Researchers meet with White House officials from the Office of Science and Technology Policy this morning to discuss ways to make high-quality experimental research less expensive and quicker to turn around to educators in the field.
Groups in education, health, and workplace safety studies—all of which, as I reported a few weeks back, were winners of new experimental design grants from the Washington-based Coalition for Evidence-Based Policy, will share their experiences and offer policy advice for ways that lawmakers can encourage faster, cheaper randomized controlled studies using the massive amounts of administrative data that schools produce.
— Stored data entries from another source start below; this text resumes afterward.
- Cu2HgSnS4 [I-4]: r²SCAN+rVV10 bulk modulus 75 GPa
- ThHf4C5 [R-3m]: r2SCAN bulk modulus 215 GPa
- Ga4GeC4 [P63mc]: r2SCAN bulk modulus 154 GPa
- MgIrSn [Pnma]: r2SCAN bulk modulus 94 GPa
Computed values

GGA-PBEsol run on Ir2Pt7B (space group P-6m2) finished: logarithmic mean energy of the phonons that couple = 11.6 meV, London penetration depth without defects = 39 nm, coherence length without defects = 452 nm, product of λ and the phonons' mean square energy = 109 meV²
GGA-PBEsol run on LuRuCdH6 (space group F-43m) finished: logarithmic mean energy of the phonons that couple = 23.8 meV, London penetration depth without defects = 120 nm, coherence length without defects = 1 nm, spread of the superconducting gap over the Fermi surface = 25 %, product of λ and the phonons' mean square energy = 15704 meV²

Experts from the Aspen Institute called for such a meeting back in May, arguing in an Education Week commentary that, “the constellation of organizations and agencies conducting and disseminating education research is too fragmented and disjointed, rendering the enterprise much less helpful than it could be to policymakers and practitioners alike. In a time of tremendous academic need and tight budgets at every level of the system, we must be increasingly intentional about building coherence in this arena.”
While the meeting is not open to the public, a report on the proceedings is expected to be released, and may give a boost to the long-awaited reauthorization of the federal Education Sciences Reform Act, which has passed the House but has been waiting to be taken up by the Senate. During House hearings on the reauthorization, there was rising interest in both developing quicker, cheaper experimental studies and providing more studies that look for the contexts in which interventions are most likely to succeed.
It will be interesting to see if the meeting produces its own usable ideas for education researchers and practitioners.